Added on: Friday 09 November 2012
Total comments: 1
The Reverend James Minchin, an author and Anglican
priest, has been barred from entering Singapore. He was turned back
at Changi Airport when he arrived on a visit from
Melbourne. No reason was given.
He was held at the airport on Wednesday evening for nearly 24 hours, and subsequently escorted by the police to the plane for his flight back to Melbourne the following night.
Father Minchin was recently interviewed
on the SDP's talkshow, Let's Talk, when he discussed his book No Man Is
An Island - A Study of Singapore's Lee Kuan Yew's Singapore, which was published in 1987.
He has been a regular visitor to
Singapore and a long-time observer of its social and political
developments. As he describes in his Let's Talk
interview, he started visiting Singapore in the 1960s and even served for a time as Pastor of St George's Church, Minden Road.
Given that Fr Minchin has never faced
any problems entering Singapore, this recent prohibition may well be
attributed to his interview on Let's Talk. If so, this
move on the part of the Government is petty and small-minded. Does the
PAP want to punish Fr Minchin
for appearing on the SDP programme.
No doubt, the charge will be laid that by
appearing on the show, Fr Minchin, who is an Australian citizen, is
"interfering" in Singapore's politics.
But in this interdependent and interconnected age, does it achieve anything for the PAP
Government to stop non-Singaporeans from commenting on Singaporean issues?
Is the Government so thin-skinned that it
seeks revenge on individuals who express their honest opinions on
Singapore? Does not the Government regularly invite non-Singaporeans to speak
at public events which are then reported by the media?
If we aspire to be a global city, let us be confident in our own ability to think for ourselves and
discern what is good and bad for our country - regardless of whether
they are expressed by Singaporeans or non-Singaporeans.

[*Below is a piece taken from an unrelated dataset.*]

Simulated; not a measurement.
{"formula": "La6Ru2In", "space_group": "C2/m", "property": "electric field gradients and quadrupole couplings", "method": {"name": "r²SCAN", "program": "dft", "known_error": "In our tests on 74 crystals, 83 quadrupole couplings of various elements lay typically 10% from the measured ones, and within 25% four times in five, though small ones can be far off."}, "notes": ["The gradients are for atoms at rest. Vzz is the tensor's principal value of largest size. A coupling is the size of eQVzz/h, for the isotope's tabulated quadrupole moment Q (Stone, IAEA, INDC(NDS)-0833, 2021). A site's number counts its element's sites in the structure's order.", "Spin–orbit coupling is left out, which can move the gradients at and beside In. In our tests it moved some heavy elements' by next to nothing, and Bi's in Bi₂Se₃ by over half.", "At La1, La2, La3 and Ru, a coarser mesh of k-points may change the gradient by up to a quarter, or by 0.04 × 10²¹ V/m² where it is small."], "values": {"sites": {"La1": {"Vzz_1e21_V_per_m2": -12.0, "asymmetry": 0.57, "isotope": "139La", "quadrupole_coupling_size_MHz": 59.9, "highest_NQR_line_MHz": 12.4}, "La2": {"Vzz_1e21_V_per_m2": 17.1, "asymmetry": 0.39, "isotope": "139La", "quadrupole_coupling_size_MHz": 85.2, "highest_NQR_line_MHz": 18.0}, "La3": {"Vzz_1e21_V_per_m2": -6.31, "asymmetry": 0.03, "isotope": "139La", "quadrupole_coupling_size_MHz": 31.4, "highest_NQR_line_MHz": 6.73}, "Ru": {"Vzz_1e21_V_per_m2": 14.8, "asymmetry": 0.07, "isotope": "101Ru", "quadrupole_coupling_size_MHz": 165, "highest_NQR_line_MHz": 49.4}, "In": {"Vzz_1e21_V_per_m2": -3.78, "asymmetry": 0.56, "Vzz_axis": "at 13° to its shortest bond (to La)", "isotope": "115In", "quadrupole_coupling_size_MHz": 70.6, "highest_NQR_line_MHz": 11.5}}}, "structure": {"cell": {"a": 10.775, "b": 5.264, "c": 9.424, "beta": 97.23}, "sites": [["La", "4i", 0.0728, 0, 0.3534], ["La", "4i", 0.3014, 0, 0.8779], ["La", "4i", 0.384, 0, 0.3385], ["Ru", "4i", 0.2715, 0, 0.6176], ["In", "2a", 0, 0, 0]], "relaxed_in": "r²SCAN", "starting_structure": "a calculated one from the Alexandria database"}, "ground_state": {"method": "r²SCAN", "program": "dft", "energy_above_hull_meV_per_atom": 60, "magnetic_order": "none"}, "notes_on_the_results": {"notes": ["By Löwdin's projections, In's p orbital along the axis of Vzz holds 0.79 electrons, and the two across it 0.80 each on average. These counts move charge from anions to cations, so they compare only between sites with like neighbours, and to about 0.03 electron. In our tests an imbalance of under 0.2 electron followed the gradient poorly."]}, "run_times": {"this_property": ["r²SCAN single point with electric field gradients, 2 runs (9 atoms): 19 s (720 k-points) and 43 s (1,512 k-points) on 16 vCPUs (AMD EPYC).", "r²SCAN single point (9 atoms, 360 k-points): 17 s on 16 vCPUs (AMD EPYC).", "Together these used 21 vCPU-minutes."]}}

In the past, the Government has barred
other visitors from Singapore. Most recently, Mr Robert
Amsterdam, SDP's international lawyer, was turned back at the airport when he tried to
visit Dr Chee Soon Juan. Mr Amsterdam had published a White Paperon
Singapore in which he highlighted the lack of the rule of law in
Singapore and detailed the legal actions taken against the SDP
The Home Affairs Ministry must come clear on its decision to bar Fr Minchin from entering Singapore.